-- WHAT IS EXPECTED --
Range to output from the entries below: the line containing "is 0.87 m_0." through the line containing "VBM 0.15 eV". Set it down exactly, ends included, nothing else.

-- INPUT RECORDS --
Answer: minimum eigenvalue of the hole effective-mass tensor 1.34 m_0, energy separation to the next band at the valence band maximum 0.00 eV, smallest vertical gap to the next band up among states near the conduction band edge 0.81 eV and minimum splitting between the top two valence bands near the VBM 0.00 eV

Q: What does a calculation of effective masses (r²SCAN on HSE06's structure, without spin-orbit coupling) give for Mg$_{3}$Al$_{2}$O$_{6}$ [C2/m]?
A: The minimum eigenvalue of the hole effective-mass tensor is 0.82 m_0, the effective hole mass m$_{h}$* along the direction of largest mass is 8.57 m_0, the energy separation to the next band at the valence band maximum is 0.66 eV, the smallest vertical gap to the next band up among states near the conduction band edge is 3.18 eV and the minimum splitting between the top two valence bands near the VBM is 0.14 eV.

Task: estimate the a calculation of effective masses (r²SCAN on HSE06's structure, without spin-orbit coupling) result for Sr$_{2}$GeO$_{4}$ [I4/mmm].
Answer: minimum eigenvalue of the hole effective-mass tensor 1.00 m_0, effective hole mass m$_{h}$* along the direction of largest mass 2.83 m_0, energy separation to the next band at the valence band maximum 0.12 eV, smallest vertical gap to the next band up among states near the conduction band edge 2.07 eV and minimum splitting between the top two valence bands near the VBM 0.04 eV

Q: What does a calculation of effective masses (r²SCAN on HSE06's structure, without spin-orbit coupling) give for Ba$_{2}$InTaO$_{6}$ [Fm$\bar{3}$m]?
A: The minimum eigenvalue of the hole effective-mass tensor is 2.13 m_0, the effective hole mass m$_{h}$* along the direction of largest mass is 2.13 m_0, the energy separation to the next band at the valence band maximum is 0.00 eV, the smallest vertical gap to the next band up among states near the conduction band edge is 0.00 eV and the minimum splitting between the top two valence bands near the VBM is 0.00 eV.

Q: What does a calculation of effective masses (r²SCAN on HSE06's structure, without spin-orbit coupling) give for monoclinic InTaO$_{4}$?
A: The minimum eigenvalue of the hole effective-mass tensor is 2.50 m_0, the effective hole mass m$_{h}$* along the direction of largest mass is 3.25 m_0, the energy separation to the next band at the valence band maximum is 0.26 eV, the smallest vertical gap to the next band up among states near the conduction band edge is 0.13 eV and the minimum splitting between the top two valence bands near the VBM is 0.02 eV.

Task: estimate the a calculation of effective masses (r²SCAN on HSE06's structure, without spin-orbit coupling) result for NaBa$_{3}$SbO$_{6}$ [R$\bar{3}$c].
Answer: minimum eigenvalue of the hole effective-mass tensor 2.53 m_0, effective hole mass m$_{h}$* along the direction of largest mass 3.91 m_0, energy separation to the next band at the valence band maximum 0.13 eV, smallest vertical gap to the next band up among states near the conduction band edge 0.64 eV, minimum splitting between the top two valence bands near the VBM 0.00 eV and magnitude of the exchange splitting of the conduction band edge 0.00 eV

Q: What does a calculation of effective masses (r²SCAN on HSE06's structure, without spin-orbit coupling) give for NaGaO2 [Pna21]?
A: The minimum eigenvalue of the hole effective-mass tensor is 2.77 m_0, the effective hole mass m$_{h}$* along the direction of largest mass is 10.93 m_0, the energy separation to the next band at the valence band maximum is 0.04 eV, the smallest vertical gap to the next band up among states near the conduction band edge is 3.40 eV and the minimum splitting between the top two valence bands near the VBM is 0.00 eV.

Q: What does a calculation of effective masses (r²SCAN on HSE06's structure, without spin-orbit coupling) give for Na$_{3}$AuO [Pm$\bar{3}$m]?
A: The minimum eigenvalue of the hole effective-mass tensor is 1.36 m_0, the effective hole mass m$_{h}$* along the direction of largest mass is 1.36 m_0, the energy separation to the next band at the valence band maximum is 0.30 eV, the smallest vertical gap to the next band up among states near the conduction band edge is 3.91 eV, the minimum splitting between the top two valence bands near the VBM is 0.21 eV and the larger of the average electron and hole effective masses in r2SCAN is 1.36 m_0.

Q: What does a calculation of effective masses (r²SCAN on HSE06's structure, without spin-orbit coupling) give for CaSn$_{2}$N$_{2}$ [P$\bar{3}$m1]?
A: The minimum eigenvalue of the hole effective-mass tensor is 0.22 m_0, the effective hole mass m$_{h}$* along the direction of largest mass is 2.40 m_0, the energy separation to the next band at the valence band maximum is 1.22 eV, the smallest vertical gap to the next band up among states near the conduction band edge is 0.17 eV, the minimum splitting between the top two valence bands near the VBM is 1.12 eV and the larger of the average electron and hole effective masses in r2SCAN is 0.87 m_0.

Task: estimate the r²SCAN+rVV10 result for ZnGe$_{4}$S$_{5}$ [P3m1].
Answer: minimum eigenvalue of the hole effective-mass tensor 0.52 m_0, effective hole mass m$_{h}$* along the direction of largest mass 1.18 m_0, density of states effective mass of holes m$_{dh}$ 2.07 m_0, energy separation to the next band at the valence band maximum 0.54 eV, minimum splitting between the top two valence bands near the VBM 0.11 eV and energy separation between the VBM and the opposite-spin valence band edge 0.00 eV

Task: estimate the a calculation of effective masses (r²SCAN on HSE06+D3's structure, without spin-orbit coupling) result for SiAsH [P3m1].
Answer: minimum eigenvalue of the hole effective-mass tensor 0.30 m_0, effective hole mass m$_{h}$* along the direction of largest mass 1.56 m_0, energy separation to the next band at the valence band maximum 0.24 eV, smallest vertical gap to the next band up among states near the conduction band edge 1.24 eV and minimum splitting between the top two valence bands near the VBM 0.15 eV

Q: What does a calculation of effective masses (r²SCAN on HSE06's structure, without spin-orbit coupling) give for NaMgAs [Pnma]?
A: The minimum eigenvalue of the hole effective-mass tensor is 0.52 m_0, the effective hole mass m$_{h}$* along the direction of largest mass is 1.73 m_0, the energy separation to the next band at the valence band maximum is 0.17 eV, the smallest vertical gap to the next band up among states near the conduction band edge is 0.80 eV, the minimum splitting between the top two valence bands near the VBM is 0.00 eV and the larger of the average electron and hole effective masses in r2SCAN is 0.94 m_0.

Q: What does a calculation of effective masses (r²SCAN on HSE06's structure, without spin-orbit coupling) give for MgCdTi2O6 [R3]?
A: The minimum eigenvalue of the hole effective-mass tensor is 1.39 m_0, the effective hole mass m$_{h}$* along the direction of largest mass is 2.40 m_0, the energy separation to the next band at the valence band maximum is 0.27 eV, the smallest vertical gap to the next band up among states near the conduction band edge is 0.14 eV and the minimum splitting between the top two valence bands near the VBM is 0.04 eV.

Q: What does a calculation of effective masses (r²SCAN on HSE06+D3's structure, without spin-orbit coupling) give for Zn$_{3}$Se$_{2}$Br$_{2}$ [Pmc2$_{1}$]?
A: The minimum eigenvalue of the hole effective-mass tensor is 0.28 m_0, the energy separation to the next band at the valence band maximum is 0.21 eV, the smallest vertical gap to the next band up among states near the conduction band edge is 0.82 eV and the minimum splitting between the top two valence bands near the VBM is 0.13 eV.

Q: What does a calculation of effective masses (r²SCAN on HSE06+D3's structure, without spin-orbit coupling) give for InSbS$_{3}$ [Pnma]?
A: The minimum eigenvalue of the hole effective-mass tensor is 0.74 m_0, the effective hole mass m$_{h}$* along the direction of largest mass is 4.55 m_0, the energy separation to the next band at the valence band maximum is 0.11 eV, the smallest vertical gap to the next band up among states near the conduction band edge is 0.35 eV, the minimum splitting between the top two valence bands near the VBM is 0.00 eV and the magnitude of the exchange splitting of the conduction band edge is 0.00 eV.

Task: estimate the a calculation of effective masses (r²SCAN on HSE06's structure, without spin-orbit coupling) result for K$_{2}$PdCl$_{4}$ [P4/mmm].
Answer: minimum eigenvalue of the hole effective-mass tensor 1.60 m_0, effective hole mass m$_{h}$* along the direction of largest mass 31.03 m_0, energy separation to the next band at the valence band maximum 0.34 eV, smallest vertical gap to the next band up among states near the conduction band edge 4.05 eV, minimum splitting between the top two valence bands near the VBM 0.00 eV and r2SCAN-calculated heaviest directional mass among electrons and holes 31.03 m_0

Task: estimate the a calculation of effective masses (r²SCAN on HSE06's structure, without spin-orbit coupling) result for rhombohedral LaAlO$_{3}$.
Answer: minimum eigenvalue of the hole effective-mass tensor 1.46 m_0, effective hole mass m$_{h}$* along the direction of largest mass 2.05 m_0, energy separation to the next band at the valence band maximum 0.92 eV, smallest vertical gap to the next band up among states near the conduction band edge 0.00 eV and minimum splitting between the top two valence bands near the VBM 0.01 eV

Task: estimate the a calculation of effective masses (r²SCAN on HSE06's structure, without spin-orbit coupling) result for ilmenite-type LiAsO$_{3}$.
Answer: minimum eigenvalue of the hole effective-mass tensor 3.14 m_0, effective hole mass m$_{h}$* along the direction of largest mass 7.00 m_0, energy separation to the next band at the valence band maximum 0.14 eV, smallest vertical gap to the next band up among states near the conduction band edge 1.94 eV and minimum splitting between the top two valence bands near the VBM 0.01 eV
---
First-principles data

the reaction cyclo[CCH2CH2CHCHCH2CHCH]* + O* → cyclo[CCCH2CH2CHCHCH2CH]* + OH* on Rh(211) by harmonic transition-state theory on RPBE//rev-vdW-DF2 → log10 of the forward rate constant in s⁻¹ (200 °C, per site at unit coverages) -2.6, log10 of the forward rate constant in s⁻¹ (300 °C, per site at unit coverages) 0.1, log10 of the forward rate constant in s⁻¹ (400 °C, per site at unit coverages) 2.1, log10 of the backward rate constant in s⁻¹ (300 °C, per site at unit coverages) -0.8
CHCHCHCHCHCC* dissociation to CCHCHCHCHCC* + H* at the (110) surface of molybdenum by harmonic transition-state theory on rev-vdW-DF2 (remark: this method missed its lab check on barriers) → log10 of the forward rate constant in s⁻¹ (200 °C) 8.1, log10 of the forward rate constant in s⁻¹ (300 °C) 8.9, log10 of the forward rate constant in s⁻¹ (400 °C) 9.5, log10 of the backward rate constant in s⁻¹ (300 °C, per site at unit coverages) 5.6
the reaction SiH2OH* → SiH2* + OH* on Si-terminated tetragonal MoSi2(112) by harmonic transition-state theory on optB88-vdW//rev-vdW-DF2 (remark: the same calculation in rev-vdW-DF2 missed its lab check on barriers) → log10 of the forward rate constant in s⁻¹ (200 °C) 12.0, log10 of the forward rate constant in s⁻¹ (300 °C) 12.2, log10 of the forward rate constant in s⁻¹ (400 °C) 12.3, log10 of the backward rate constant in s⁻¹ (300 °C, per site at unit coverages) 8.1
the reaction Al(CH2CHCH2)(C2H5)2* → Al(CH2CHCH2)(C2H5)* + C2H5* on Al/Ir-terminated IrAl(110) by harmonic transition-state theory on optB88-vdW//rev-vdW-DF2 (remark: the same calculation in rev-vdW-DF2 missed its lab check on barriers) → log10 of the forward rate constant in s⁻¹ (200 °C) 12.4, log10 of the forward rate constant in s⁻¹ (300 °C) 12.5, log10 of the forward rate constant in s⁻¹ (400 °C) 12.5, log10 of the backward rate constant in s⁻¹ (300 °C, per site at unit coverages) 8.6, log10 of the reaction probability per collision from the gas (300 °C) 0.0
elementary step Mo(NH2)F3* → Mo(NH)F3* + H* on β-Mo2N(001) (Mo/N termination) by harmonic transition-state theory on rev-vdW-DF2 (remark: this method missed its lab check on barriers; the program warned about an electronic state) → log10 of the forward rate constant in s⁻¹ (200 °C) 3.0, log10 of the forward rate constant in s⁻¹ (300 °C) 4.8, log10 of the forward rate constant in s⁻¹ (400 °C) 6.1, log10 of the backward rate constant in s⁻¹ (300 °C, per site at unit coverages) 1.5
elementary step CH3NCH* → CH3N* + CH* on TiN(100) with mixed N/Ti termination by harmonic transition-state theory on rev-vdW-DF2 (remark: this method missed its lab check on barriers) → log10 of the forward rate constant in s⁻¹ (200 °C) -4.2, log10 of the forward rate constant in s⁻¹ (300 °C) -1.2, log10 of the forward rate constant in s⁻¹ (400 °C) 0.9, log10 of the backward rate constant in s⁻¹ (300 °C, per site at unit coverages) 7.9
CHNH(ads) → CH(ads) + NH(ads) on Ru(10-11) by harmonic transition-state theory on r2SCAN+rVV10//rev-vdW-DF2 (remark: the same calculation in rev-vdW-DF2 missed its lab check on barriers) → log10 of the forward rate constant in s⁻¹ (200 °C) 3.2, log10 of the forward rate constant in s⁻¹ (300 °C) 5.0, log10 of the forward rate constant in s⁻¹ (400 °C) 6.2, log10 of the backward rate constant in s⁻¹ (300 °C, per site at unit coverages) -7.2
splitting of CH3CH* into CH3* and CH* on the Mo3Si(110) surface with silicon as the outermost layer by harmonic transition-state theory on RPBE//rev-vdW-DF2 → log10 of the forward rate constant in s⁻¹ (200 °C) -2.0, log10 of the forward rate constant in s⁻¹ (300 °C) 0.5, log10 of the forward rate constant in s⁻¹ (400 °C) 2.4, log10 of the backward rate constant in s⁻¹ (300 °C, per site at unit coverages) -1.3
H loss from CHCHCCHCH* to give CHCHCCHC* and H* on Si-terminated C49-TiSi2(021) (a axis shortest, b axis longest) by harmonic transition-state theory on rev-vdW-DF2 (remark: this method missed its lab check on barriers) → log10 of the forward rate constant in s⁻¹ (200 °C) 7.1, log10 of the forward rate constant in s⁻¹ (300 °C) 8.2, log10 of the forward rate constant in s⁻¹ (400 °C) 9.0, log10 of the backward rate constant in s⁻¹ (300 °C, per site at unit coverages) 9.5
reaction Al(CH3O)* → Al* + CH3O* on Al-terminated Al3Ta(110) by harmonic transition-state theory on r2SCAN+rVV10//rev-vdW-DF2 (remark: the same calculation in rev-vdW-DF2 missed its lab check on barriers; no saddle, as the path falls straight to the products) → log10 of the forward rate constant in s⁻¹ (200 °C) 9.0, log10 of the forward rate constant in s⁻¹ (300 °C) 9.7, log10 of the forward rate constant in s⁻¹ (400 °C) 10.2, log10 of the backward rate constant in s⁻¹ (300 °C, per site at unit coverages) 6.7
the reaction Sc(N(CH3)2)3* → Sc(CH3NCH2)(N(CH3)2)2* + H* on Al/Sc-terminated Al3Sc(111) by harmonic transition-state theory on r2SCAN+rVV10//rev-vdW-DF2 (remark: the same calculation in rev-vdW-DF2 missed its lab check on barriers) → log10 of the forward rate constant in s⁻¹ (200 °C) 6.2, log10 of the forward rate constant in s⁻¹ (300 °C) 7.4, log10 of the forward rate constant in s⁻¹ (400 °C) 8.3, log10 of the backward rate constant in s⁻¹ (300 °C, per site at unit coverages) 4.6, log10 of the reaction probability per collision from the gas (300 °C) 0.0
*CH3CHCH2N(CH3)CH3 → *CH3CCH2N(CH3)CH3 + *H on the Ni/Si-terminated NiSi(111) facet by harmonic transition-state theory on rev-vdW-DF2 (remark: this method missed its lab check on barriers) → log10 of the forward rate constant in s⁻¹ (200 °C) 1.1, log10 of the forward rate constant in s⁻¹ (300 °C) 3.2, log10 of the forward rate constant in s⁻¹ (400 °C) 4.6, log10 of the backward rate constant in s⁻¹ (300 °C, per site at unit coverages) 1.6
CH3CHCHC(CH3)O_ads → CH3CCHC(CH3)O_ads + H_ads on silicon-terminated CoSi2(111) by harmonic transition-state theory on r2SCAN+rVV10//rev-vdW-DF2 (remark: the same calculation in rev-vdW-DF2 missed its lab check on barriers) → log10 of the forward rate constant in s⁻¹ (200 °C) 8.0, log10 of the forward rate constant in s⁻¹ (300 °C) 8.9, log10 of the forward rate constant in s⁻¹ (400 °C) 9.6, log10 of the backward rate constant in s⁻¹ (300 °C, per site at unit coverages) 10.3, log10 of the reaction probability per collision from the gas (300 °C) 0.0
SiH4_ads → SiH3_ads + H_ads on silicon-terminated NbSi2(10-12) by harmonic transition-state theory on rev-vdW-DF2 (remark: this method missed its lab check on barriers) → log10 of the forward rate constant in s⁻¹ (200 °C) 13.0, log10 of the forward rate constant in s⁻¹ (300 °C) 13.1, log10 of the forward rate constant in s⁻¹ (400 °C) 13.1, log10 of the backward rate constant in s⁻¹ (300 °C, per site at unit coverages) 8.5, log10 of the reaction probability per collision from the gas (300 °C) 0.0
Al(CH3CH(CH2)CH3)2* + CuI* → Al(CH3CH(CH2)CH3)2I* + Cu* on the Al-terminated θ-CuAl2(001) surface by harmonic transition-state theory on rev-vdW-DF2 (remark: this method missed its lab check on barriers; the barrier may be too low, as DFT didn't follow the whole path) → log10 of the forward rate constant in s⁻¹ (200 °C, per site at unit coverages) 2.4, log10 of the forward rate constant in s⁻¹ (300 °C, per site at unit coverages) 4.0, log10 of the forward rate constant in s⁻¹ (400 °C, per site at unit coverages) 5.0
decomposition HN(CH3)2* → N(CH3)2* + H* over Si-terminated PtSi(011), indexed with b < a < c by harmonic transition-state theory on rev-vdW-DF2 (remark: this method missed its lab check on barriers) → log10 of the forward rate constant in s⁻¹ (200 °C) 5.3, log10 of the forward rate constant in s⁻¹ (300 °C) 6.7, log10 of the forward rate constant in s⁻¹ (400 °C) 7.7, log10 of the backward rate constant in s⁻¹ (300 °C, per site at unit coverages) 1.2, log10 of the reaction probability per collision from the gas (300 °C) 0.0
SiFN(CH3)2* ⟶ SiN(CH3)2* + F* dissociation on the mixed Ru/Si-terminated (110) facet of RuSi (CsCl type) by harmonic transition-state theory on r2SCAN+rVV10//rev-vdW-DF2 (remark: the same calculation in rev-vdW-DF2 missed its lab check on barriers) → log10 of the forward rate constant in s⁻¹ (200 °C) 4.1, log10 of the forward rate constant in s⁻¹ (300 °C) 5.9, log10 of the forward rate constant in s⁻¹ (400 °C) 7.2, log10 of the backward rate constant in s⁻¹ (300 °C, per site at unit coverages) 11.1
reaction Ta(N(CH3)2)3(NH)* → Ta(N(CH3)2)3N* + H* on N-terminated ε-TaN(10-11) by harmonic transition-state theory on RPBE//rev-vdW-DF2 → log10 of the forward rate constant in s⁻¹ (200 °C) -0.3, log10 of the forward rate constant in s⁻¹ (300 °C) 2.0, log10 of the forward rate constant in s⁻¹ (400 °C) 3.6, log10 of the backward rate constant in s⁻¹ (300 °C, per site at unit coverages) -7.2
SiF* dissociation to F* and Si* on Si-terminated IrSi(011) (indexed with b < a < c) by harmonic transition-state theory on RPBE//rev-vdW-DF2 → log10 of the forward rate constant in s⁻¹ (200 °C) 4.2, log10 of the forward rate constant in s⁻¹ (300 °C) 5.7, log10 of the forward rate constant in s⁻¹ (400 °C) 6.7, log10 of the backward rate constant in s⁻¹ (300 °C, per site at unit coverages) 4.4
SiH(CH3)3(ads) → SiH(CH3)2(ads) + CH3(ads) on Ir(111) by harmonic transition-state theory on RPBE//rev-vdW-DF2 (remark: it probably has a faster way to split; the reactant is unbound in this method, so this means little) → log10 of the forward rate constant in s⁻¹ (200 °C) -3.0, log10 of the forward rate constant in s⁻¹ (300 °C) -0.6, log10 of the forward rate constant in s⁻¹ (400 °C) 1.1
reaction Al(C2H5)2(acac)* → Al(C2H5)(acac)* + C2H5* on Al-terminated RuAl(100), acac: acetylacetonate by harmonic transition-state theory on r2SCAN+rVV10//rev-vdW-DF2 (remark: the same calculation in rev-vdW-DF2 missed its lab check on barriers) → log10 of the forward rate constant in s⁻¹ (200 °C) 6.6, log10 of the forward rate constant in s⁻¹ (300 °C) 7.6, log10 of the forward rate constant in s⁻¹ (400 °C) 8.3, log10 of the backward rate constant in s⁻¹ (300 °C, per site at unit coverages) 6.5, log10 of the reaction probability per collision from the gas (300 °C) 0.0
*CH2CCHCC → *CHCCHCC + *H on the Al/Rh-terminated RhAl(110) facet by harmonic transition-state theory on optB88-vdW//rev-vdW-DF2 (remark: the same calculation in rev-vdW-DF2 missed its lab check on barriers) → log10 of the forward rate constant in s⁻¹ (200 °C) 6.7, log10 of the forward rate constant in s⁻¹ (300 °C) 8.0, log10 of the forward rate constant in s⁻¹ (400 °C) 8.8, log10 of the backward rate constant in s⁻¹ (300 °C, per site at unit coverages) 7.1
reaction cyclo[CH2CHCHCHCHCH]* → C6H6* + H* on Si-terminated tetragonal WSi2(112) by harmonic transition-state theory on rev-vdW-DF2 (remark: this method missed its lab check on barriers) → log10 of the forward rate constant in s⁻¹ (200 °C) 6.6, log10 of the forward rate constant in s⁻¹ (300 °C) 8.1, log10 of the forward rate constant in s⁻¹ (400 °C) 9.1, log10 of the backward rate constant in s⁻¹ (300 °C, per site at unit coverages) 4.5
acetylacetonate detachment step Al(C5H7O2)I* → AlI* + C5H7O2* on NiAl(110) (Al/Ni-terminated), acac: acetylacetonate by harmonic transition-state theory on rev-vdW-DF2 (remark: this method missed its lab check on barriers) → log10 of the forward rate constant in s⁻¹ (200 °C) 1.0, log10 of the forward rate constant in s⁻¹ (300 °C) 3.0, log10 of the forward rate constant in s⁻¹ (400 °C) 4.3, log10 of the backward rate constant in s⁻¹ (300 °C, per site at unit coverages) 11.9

-- RESPONSE BELOW --
A: The minimum eigenvalue of the hole effective-mass tensor is 0.22 m_0, the effective hole mass m$_{h}$* along the direction of largest mass is 2.40 m_0, the energy separation to the next band at the valence band maximum is 1.22 eV, the smallest vertical gap to the next band up among states near the conduction band edge is 0.17 eV, the minimum splitting between the top two valence bands near the VBM is 1.12 eV and the larger of the average electron and hole effective masses in r2SCAN is 0.87 m_0.

Task: estimate the r²SCAN+rVV10 result for ZnGe$_{4}$S$_{5}$ [P3m1].
Answer: minimum eigenvalue of the hole effective-mass tensor 0.52 m_0, effective hole mass m$_{h}$* along the direction of largest mass 1.18 m_0, density of states effective mass of holes m$_{dh}$ 2.07 m_0, energy separation to the next band at the valence band maximum 0.54 eV, minimum splitting between the top two valence bands near the VBM 0.11 eV and energy separation between the VBM and the opposite-spin valence band edge 0.00 eV

Task: estimate the a calculation of effective masses (r²SCAN on HSE06+D3's structure, without spin-orbit coupling) result for SiAsH [P3m1].
Answer: minimum eigenvalue of the hole effective-mass tensor 0.30 m_0, effective hole mass m$_{h}$* along the direction of largest mass 1.56 m_0, energy separation to the next band at the valence band maximum 0.24 eV, smallest vertical gap to the next band up among states near the conduction band edge 1.24 eV and minimum splitting between the top two valence bands near the VBM 0.15 eV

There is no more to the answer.